* **Problem A**:
According to the social network project description below, why must the system process uploaded media in the background? Answer in one sentence.
* **Problem B**:
List all the major problems to be solved that the social network project description identifies.

Social Network Project
Client is a start-up company with USD 6M funding. The company’s product help creative professional around the world share and get inspiration for their creativity works. The social network site grew to 60K professional and 300K high-quality artworks.
The social network project need to solve following major problems:
- Process a high-quality media which up to 20MB/photo, also video and audio. System have to doing background processing on the uploaded media to make it loading faster on browser
- Efficiently query social activities to display on user’s dashboard who’s following up to 5000 creative. The traditional relational database such like mysql has problem with implement this problem
- Build a recommendation system based on user’s activities and favorites
- Build a high scalability system based on network of AWS services
- Automate the deployment process to maintain different stage of development and testing.

* **Supplied records**:
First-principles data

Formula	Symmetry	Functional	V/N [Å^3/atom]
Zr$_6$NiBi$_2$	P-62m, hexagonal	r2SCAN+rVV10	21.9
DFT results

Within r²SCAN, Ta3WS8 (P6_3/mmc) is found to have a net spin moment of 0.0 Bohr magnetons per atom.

* **Exercise result A**:
Background processing is needed to make the high-quality uploads, which include photos of up to 20MB each as well as video and audio, load faster in the browser.

* **Exercise result B**:
- Processing high-quality media: photos of up to 20MB each, video and audio
- Efficiently querying social activities for the dashboard of a user following up to 5000 creatives
- Building a recommendation system based on a user's activities and favorites
- Building a highly scalable system on a network of AWS services
- Automating the deployment process to maintain different stages of development and testing